Caroline Deane

We are delighted to be exhibiting Caroline's paintings in our Autumn Exhibition of English Artists

Having held many exhibitions in London’s galleries since 1986,  artist Caroline Deane is now drawing attention from Beijing’s art world. A self-confessed classically influenced contemporary artist, Caroline received a Masters degree from the Byam Shaw School of Art. She has also trained in India and at China’s Academy of Fine Arts. Since marrying Chinese artist Qu Lei lei in the 1990s, the London-based artist has frequently visited China and her paintings have been influenced by Chinese philosophy and painting techniques. Her recent solo exhibition at the Liliji Art Gallery in a busy commercial area of Beijing was a great success and her paintings have begun to be collected by Chinese art connoisseurs. The inspiration for her still lifes originally came from an old object in her mother-in-law’s kitchen and this idea of taking an object steeped in history as the starting point of a painting has never left her.

Click here for interview with Caroline Deane

 

 

Artists Statement:

I graduated from among other establishments the British School in Rome, Beijing’s Central Academy of Art and London’s Byam Shaw School of Art. In recent years I have been exhibiting my work both in China and in London .  I have also been exhibited regularly with several central London art galleries as well as being featured annually in national art fairs both in and outside of London since 2002.

As an artist I describe myself as a classically influenced contemporary artist. In my figure sketches I also draw inspiration from ancient Chinese philosophy and painting, deriving more the ideas behind traditional oriental painting than the painting itself.

During my most recent year in Beijing, in 2009/10, I found myself without a model and with only the city around me - and with it the constant supply of exquisite light.  This led naturally and fortuitously from a long phase doing mainly drawing to my still life oil series which I am still doing now.

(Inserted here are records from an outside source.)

Relaxed structures: RbBaP

In RbBaP, every P atom was replaced by As or Sb. Each began in the structure of RbBaP, and the atoms and the lattice relaxed within its symmetry.

RbBaP (F-43m), relaxed in r2SCAN (VASP):
{"group": "F-43m", "cell": {"a": 7.786}, "sites": [["Ba", "4b", 0, 0, 0.5], ["P", "4c", 0.25, 0.25, 0.25], ["Rb", "4a", 0, 0, 0]]}

RbBaP (F-43m), relaxed in PBEsol (Quantum ESPRESSO):
{"group": "F-43m", "cell": {"a": 7.673}, "sites": [["Ba", "4b", 0, 0, 0.5], ["P", "4c", 0.25, 0.25, 0.25], ["Rb", "4a", 0, 0, 0]]}

RbBaP (F-43m), relaxed in LDA (GPAW):
{"group": "F-43m", "cell": {"a": 7.585}, "sites": [["Ba", "4b", 0, 0, 0.5], ["P", "4c", 0.25, 0.25, 0.25], ["Rb", "4a", 0, 0, 0]]}

RbBaAs (F-43m), relaxed in PBEsol (Quantum ESPRESSO):
{"group": "F-43m", "cell": {"a": 7.851}, "sites": [["As", "4c", 0.25, 0.25, 0.25], ["Ba", "4b", 0, 0, 0.5], ["Rb", "4a", 0, 0, 0]]}

RbBaAs (F-43m), relaxed in LDA (GPAW):
{"group": "F-43m", "cell": {"a": 7.75}, "sites": [["As", "4c", 0.25, 0.25, 0.25], ["Ba", "4b", 0, 0, 0.5], ["Rb", "4a", 0, 0, 0]]}

RbBaSb (F-43m), relaxed in PBEsol (Quantum ESPRESSO):
{"group": "F-43m", "cell": {"a": 8.277}, "sites": [["Ba", "4b", 0, 0, 0.5], ["Rb", "4a", 0, 0, 0], ["Sb", "4c", 0.25, 0.25, 0.25]]}

RbBaSb (F-43m), relaxed in LDA (GPAW):
{"group": "F-43m", "cell": {"a": 8.166}, "sites": [["Ba", "4b", 0, 0, 0.5], ["Rb", "4a", 0, 0, 0], ["Sb", "4c", 0.25, 0.25, 0.25]]}

RbBaAs (F-43m), held on the lattice of RbBaP, relaxed in r2SCAN (VASP):
{"group": "F-43m", "cell": {"a": 7.786}, "sites": [["As", "4c", 0.25, 0.25, 0.25], ["Ba", "4b", 0, 0, 0.5], ["Rb", "4a", 0, 0, 0]]}

RbBaAs (F-43m), held on the lattice of RbBaP, relaxed in PBEsol (Quantum ESPRESSO):
{"group": "F-43m", "cell": {"a": 7.673}, "sites": [["As", "4c", 0.25, 0.25, 0.25], ["Ba", "4b", 0, 0, 0.5], ["Rb", "4a", 0, 0, 0]]}

RbBaAs (F-43m), held on the lattice of RbBaP, relaxed in LDA (GPAW):
{"group": "F-43m", "cell": {"a": 7.585}, "sites": [["As", "4c", 0.25, 0.25, 0.25], ["Ba", "4b", 0, 0, 0.5], ["Rb", "4a", 0, 0, 0]]}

I paint now largely on linen or a pre prepared coloured surface; its voice always leaking through and sometimes contributing to the statement. I was lucky in that my mother in law’s kitchen was always full of such interesting things - old match boxes, bent scissors, aluminium bowls dating back to the 1950s or fascinating items from the Cultural Revolution. Now back in London I am still on the look out for things that I can respond to, mostly from Portobello market. Ultimately these paintings constitute layers of time, observation of colour mixed and mixed until it is right, chasing the light to tell a consistent story regardless of light and time.

In these works I draw my inspirations from numerous sources including Cezanne, Vuillard Bonnard, the later still life series of  Manet and sometimes Van Gogh. These paintings, despite the subjects being so modest, had a monumental quality.

I like to think of my paintings as layers of moments in time as mark is applied over mark, persistently again and again until I think it is right. In some of these works I wanted to take them to an extreme, to deliberately over work them, scrape them off and then bring them back again a little bit like Lucien Freud   Some of them on the other hand I just wanted them to just chase the time and the light and try to catch the fleeting moment .

My other major preoccupation with my work has always been initially with the drawing surface and then the painting surface and the role it has to play- its texture, colour, shape and how it links in and communicates with the media.  I love, as with Constable’s sketches and Lautrec, how the colour of the surface is leaking, sometimes piercing through.  This idea is reflected in the Oriental approach where, for example, everything is painted – rocks, trees, earth – except the central theme, such as a waterfall, where just the paper creates the form.  It is intrinsically nothingness or space yet it still has a voice, makes a statement and may be leaves the viewer to wonder what could have been said. I found if I filled them all up, the images had a tendency to become claustrophobic and conventional. I believe such spaces allow the picture to breathe lending to it a sense of freedom and informality- the qualities you find in drawing. My drawing is always the foundation of my work and I find now that if I stop, my special invention goes dead.

Drawings

Bonnard once said “ I have sent myself back to school .. I am restarting my studies from the beginning , from ABC…so I will have to study drawing . I draw all the time .” Feeling he wanted to clear the decks and start again he threw away his camera. Perhaps in the same sense these drawings simply came from this desire for simplicity and honesty.

 Now back in my London studio I am alternating between oil painting and figure drawing.

Ultimately I believe we have two parts to our brain; the emotional and the spiritual, and the intelligent and the structural. My challenge is to express myself with both these sides simultaneously  - to sometimes go beyond the drawing or the painting and make a piece of art with conscious emphasis and de-emphasis, points of impact, points of subtlety, good pictorial design - and above all meaning what I say intelligently and honestly.